To which i replied, “i only wish to restore you to the place in our marriage and house that you should’ve always been anyway. As my Dominant Husband. i wish to submit and be disciplined when i don’t!”
i kissed him with passion and he made mad-passionate, intense, “I own you” kind of love to me. And i thanked him.
And that’s when i had the courage to ask, “do you still think we are not sexually-compatible?”
He said, “not anymore!”
i’d like to say we have never looked back, but that’s not quite true. We have refined the protocol, the process, the expectations, and the discipline. He’s gotten more confident as we go, he’s learned to wield the paddle quite effectively, while i’ve learned to say, “Yes Sir” and “Thank you Sir” quite confidently.
And it works! It is exactly where God led me. It is exactly where God wants us to be.
In case you are wondering, yes, we still belong to those dating sites, we do occasionally still meet people and have sex with them, but rarely really. We don’t really have time in our lives to do those things anymore. But if he said today, “let’s go do this thing with X&Y, i’d simply ask, “what’s the attire and when do we leave?” And i’d love every minute of it.

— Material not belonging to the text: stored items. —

- Pd2Cu2As [C2/m]: ML-r2SCAN elastic constant C66 40.5 GPa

1. Mg₂AlB₆ in No. 55: ML-r2SCAN meta-GGA bulk modulus 165 GPa
2. ordered Rb₂.₅Na₀.₅As in No. 194: ML-r2SCAN+rVV10 bulk modulus 13.2 GPa
3. Pb₂MnCl₆ in No. 14: ML-r2SCAN+rVV10 bulk modulus 27.2 GPa
4. KAg3Sc4S8 in P63: ML-r2SCAN meta-GGA bulk modulus 63 GPa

Neural-network predictions for real and hypothetical materials (not calculations).

ML-r²SCAN+rVV10 gives SrTe₂ [Pnma, No. 62] a density of 5.64 g/cm³.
* CeNiTeO6 (space group P42nm): ML-r2SCAN+U modulus of rigidity (G) 63 GPa
* Sn2Br3Cl (space group Pm): ML-r2SCAN+rVV10 modulus of rigidity (G) 7.2 GPa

Neural-network predictions.

When P4/nmm CuMnAs(001) on I-42d AgAlSe2(101) is calculated with ML-r²SCAN+rVV10 with HSE06 band edges (remark: this method failed a lab check), the Ec − EF at the interface is 0.8 eV. When a ZrH2 (112) (I4/mmm)/SiCe2N4 (100) (Pn-3m) stack is calculated with ML-r²SCAN+rVV10 with HSE06 band edges (remark: this method failed a lab check), the Ec − EF at the interface is 0.5 eV.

Task: estimate the ML-DFT (r2SCAN) result for the Zr$_{2}$Si/InAs(100) interface.
Answer: interfacial energy 0.00 J/m²

Task: estimate the ML-r2SCAN+rVV10 result for amorphous P45Se55 (remark: a learned potential made the glass).
Answer: density 3.62 g/cm³

Q: What does ML-DFT (r2SCAN) give for Ba3Cu7O12 [C2/m]?
A: The shear modulus is 27.8 GPa.

Task: estimate the ML-hybrid DFT (HSE06) result for a-GaAlSrO$_{x}$ (Ga:Al:Sr = 41:35:24) (remark: a learned potential made the glass).
Answer: predicted electronic band gap taking tail states into account 4.59 eV

Task: estimate the ML-r2SCAN+rVV10 with HSE06 band edges result for cubic RuAl(111)/tetragonal MgAs$_{4}$(100) (remark: this method failed a lab check).
Answer: φ$_{Bn}$ 0.74 eV

Q: What does ML-r2SCAN+rVV10 give for C7H5IP2S [P21/m]?
A: The electron effective mass is 3.0 m_e.

Task: estimate the ML-DFT (r2SCAN) result for Sc$_{6}$Cr$_{2}$W [Immm].
Answer: shear modulus 35.1 GPa

Task: estimate the ML-DFT (r2SCAN) result for a-Si-Sr-Sc-Ti-O-N (cation ratio Si:Sr:Sc:Ti = 63:18:14:5, N/(N+O) = 0.14) (remark: a learned potential made the glass).
Answer: energy of formation (E$_{form}$) -2.85 eV/atom

Q: What does ML-DFT (r2SCAN) give for NaLi$_{2}$PaAs$_{2}$Os$_{3}$S$_{8}$ [P2/m]?
A: The ε$_{elec}$ from r2SCAN is 11.1.

Q: What does ML-DFT (r2SCAN) give for YScGa$_{4}$N$_{6}$ [P2/m]?
A: The shear modulus is 92 GPa.

Task: estimate the ML-DFT-PBEsol result for ScCoLi2Al11 [P4mm].
Answer: K$_{0}$ 83 GPa

Task: estimate the ML-hybrid DFT (HSE06) result for Na$_{7}$NbP$_{4}$ [Pmn2$_{1}$].
Answer: predicted energy gap 2.02 eV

# Estimates from a network trained on simulations for materials that may not exist

ML-r²SCAN gives the (110) surface plane of Sc<sub>6</sub>Bi<sub>7</sub>B<sub>4</sub> in I4/mmm a tensile surface stress τ averaged over in-plane directions of 1.23 N/m. ML-r²SCAN predicts that CoZnPd in Pmmn has a light transmittance τ<sub>v</sub> of a 10 nm layer of 24.6 %. ML-r²SCAN predicts that TbAuSn in P6<sub>3</sub>mc has a maximum Drude plasma frequency of 1.63 eV. ML-r²SCAN predicts that BaSrRuPtO<sub>6</sub> in C2/m has a predicted rate of change of the minimum vertical gap with the natural logarithm of volume of -0.03 eV.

Task: estimate the ML-DFT-r2SCAN result for a neutral Sc-site vacancy (V_Sc) in La₇ScS₁₂ in C2/c, No. 15 (Sc-rich limit).
Answer: defect formation energy 8.58 eV

Task: estimate the ML-DFT-r2SCAN result for the (110) face of K₂HfW₃O₁₂ in P4₃32, No. 212.
Answer: surface energy 0.78 J/m²

Task: estimate the ML-DFT-r2SCAN result for the (112) face of Li₈Sr₅MgC₄N₁₂ in C2/m, No. 12.
Answer: surface energy 0.72 J/m²

Q: What does ML-DFT-r2SCAN give for ErNb in Pm3̄m, No. 221?
A: The plasma frequency is 5.50 eV.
Approximate values from a learned model for materials that may not exist.

Task: estimate the ML-r2SCAN with HSE06 band edges result for K-site La in RbK2P (space group Fm-3m) (remark: further charges may be stable).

But ultimately we have more conversations and fantasies about it now than anything at all. As a result of ALL this, i trust David fully and implicitly, which is why i didn’t get at ALL upset when he sent me the pic of the masseuse’s pierced nipples. i know my place in our marriage and he knows his. And i am confident in it!
That was when i found other DD blogs, specifically DD Jennifer, and i was inspired by hers to start my own. So go read hers or start at the beginning of mine…. because now you are fully aware of what happened RIGHT up to me starting this blog…. which was also the start of our D/s using DD relationship.
We’ve changed, grown, and improved our D/s relationship over these last couple of years… for the better. i can’t wait to see what the next year(s) hold too!